For another example, Said turns to the American century and the lead-up to the Gulf War of 1991. Said illustrates how the American public easily supported the war, given the mass of “films and television shows portraying Arabs as sleazy ‘camel jockeys,’ terrorists, and offensively wealthy ‘sheikhs’” (36). Notably, this is written before the 9/11 terrorist attacks in New York, after which these ugly trends only intensified. He continues by noting, “When the media mobilized behind President [George H.W.] Bush’s instructions to preserve the American way of life and to roll Iraq back, little was said or shown about the political, social, cultural activities of the Arab world” (37). The discrepant experience of the average Iraqi was conspicuously left out of the conversation about the moral rightness or wrongness regarding the Iraqi invasion of Kuwait, as well as the subsequent American intervention to expel the Iraqi military from Kuwait.
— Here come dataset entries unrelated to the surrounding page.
r²SCAN run on Mg₂PdSn₂, (101) thin film, about 9 Å thick (on the ordered crystal's own axes), with Zn for the outermost Mg finished: electronic density of states near the Fermi level (within about 0.2 eV) = 0.204 states/eV per atom
TM run on tetragonal GaGe₂Bi(110) slab [I4̄2d, No. 122], 6.4 Å film (remark: doubtful) finished: electronic density of states near the Fermi level (within about 0.2 eV) = 0.341 states/eV per atom
r2SCAN+D3(BJ) run on tetragonal MgIr₈(110) slab [I4/mmm, No. 139], 11.5 Å film finished: electronic density of states near the Fermi level (within about 0.2 eV) = 1.048 states/eV per atom
PBEsol run on β-ZrSi(100) slab [Cmcm, No. 63], 5.6 Å film finished: electronic density of states near the Fermi level (within about 0.2 eV) = 0.750 states/eV per atom
LDA run on hexagonal Ti₄InC₂P(112̄0) slab [P6̄m2, No. 187], 4.7 Å film finished: electronic density of states near the Fermi level (within about 0.2 eV) = 0.716 states/eV per atom
AM05 run on orthorhombic Ti₂ZnGe₃(010) slab [Amm2, No. 38], 5.5 Å film (remark: doubtful: the cells may differ in a second way, such as a distortion that only some of them made, so their differences needn't come from the stated change) finished: electronic density of states near the Fermi level (within about 0.2 eV) = 1.046 states/eV per atom
r2SCAN+D3(BJ)+SOC run on monoclinic La₅Ag₄ [C2/m, No. 12] finished: electronic density of states near the Fermi level (within about 0.2 eV) = 1.158 states/eV per atom
r²SCAN run on rhombohedral Y₂SbTe(112̄0) slab [R3̄m, No. 166], 4.3 Å film finished: electronic density of states near the Fermi level (within about 0.2 eV) = 0.721 states/eV per atom
PBEsol run on HfZrN2 [P-6m2], (11-20) surface, 7.9 Å film finished: electronic density of states near the Fermi level (within about 0.2 eV) = 0.544 states/eV per atom
PBEsol+SOC run on tetragonal MgMnSi(100) slab [P4/nmm, No. 129], 3.8 Å film finished: electronic density of states near the Fermi level (within about 0.2 eV) = 0.785 states/eV per atom, largest local spin magnetic moment μ_spin = 2.734 μ_B, highest atom-resolved orbital moment mL in absolute value = 0.021 μ_B
OFR2 run on tetragonal TaRu₃Ge₂ [P4/mmm, No. 123] finished: electronic density of states near the Fermi level (within about 0.2 eV) = 0.569 states/eV per atom
SG4 run on hexagonal Ti₆GeSi₂(101̄0) slab [P6̄2m, No. 189], 5.9 Å film finished: electronic density of states near the Fermi level (within about 0.2 eV) = 1.674 states/eV per atom
LDA run on tetragonal LaNiGeN(100) slab [P4/nmm, No. 129], 7.6 Å film finished: electronic density of states near the Fermi level (within about 0.2 eV) = 0.561 states/eV per atom
PBEsol run on tetragonal U₂Ni₂Sn(100) slab [P4/mbm, No. 127], 10.0 Å film finished: electronic density of states near the Fermi level (within about 0.2 eV) = 1.826 states/eV per atom, near-EF spin polarization = 44.86 %, largest local spin magnetic moment μ_spin = 1.179 μ_B
HISS run on trigonal Nb₂Se₃ [P3m1, No. 156], two-dimensional crystal, 2 layers finished: electronic density of states near the Fermi level (within about 0.2 eV) = 0.332 states/eV per atom
HSE06 run on orthorhombic LaYPt₂(010) slab [Amm2, No. 38], 3.8 Å film finished: electronic density of states near the Fermi level (within about 0.2 eV) = 0.527 states/eV per atom
HSE06 run on hexagonal NbRuGe [P6̄m2, No. 187] finished: electronic density of states near the Fermi level (within about 0.2 eV) = 0.366 states/eV per atom, average Fermi velocity = 7.428 10⁵ m/s
PBEsol run on cubic ordered Ba₀.₅Sr₀.₂₅Ca₀.₂₅(110) slab [F4̄3m, No. 216], 9.9 Å film (remark: doubtful) finished: electronic density of states near the Fermi level (within about 0.2 eV) = 1.420 states/eV per atom
HISS run on IrCo₂Ni, (112̄0) thin film, about 8 Å thick, with Rh for the outermost Co finished: electronic density of states near the Fermi level (within about 0.2 eV) = 0.170 states/eV per atom, near-EF spin polarization = 40.42 %, largest local spin magnetic moment μ_spin = 2.334 μ_B
SG4 run on hexagonal Mg₄IrPtAl₂(112̄0) slab [P6̄m2, No. 187], 8.6 Å film finished: electronic density of states near the Fermi level (within about 0.2 eV) = 0.579 states/eV per atom
EV93 run on orthorhombic LaY₄P₅(001) slab [Immm, No. 71], 10.0 Å film finished: electronic density of states near the Fermi level (within about 0.2 eV) = 0.218 states/eV per atom
PBEsol run on cubic Sr₂Ca₆Ir(111) slab [Fm3̄m, No. 225], 6.5 Å film (remark: doubtful) finished: electronic density of states near the Fermi level (within about 0.2 eV) = 0.808 states/eV per atom
PBEsol run on hexagonal TiNi₆Ge₆(101̄1) slab [P6/mmm, No. 191], 7.5 Å film finished: electronic density of states near the Fermi level (within about 0.2 eV) = 0.828 states/eV per atom, largest local spin magnetic moment μ_spin = 0.000 μ_B
r²SCAN run on tetragonal RuIr₂Cu₂Al₄(100) slab [I4̄m2, No. 119], 6.1 Å film finished: electronic density of states near the Fermi level (within about 0.2 eV) = 0.526 states/eV per atom
r²SCAN run on NiSi2, (311) film, about 15 Å thick, with Sn for the outermost Si finished: electronic density of states near the Fermi level (within about 0.2 eV) = 0.179 states/eV per atom
WC run on hexagonal BaAuO₂(112̄0) slab [P6₃/mmc, No. 194], 10.5 Å film (remark: doubtful: a missing or small moment may come from starting with too little spin, or none) finished: electronic density of states near the Fermi level (within about 0.2 eV) = 1.561 states/eV per atom
r²SCAN run on tetragonal NiCu₂Al [I4̄m2, No. 119] finished: electronic density of states near the Fermi level (within about 0.2 eV) = 0.418 states/eV per atom, average Fermi velocity = 6.768 10⁵ m/s
mBEEF run on tetragonal TiRh₂Al [I4/mmm, No. 139] finished: electronic density of states near the Fermi level (within about 0.2 eV) = 0.315 states/eV per atom, average Fermi velocity = 5.494 10⁵ m/s
r2SCAN+SOC run on tetragonal La₃Cu(110) slab [P4/mmm, No. 123], 10.3 Å film finished: electronic density of states near the Fermi level (within about 0.2 eV) = 1.227 states/eV per atom
PBEsol run on hexagonal LaPtPdIn(112̄0) slab [P6̄m2, No. 187], 11.5 Å film (remark: doubtful) finished: electronic density of states near the Fermi level (within about 0.2 eV) = 0.498 states/eV per atom
rMS-RPBEl run on hexagonal Y₃CoAl₃Sn₂(101̄0) slab [P6̄2m, No. 189], 6.2 Å film (remark: doubtful) finished: electronic density of states near the Fermi level (within about 0.2 eV) = 0.695 states/eV per atom
PBEsol run on hexagonal RuRh₃(0001) slab [P6₃/mmc, No. 194], 6.5 Å film (remark: doubtful) finished: electronic density of states near the Fermi level (within about 0.2 eV) = 1.941 states/eV per atom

Finally, one can see this notion working within literary forms themselves: Ngũgĩ wa Thiong’o reinterprets Joseph Conrad’s Heart of Darkness with his book, The River Between. Thiong’o shunts the white interloper, in this case a misguided missionary, to the margins while bringing the previously unintelligible voices of the indigenous Africans to the forefront. He deliberately echoes the earlier novel’s pattern while “convey[ing] the unresolved tensions that will continue well after the novel ends and that the novel makes no effort to contain” (211). Thus, Thiong’o juxtaposes the discrepant experiences of Marlow’s journey to the heart of the African jungle with protagonist Waiyaki fleeing the ravages of the imperial mission on the same river. Doing so reveals new truths, differing perspectives, and a broader narrative of the same historical and ongoing event that is imperialism.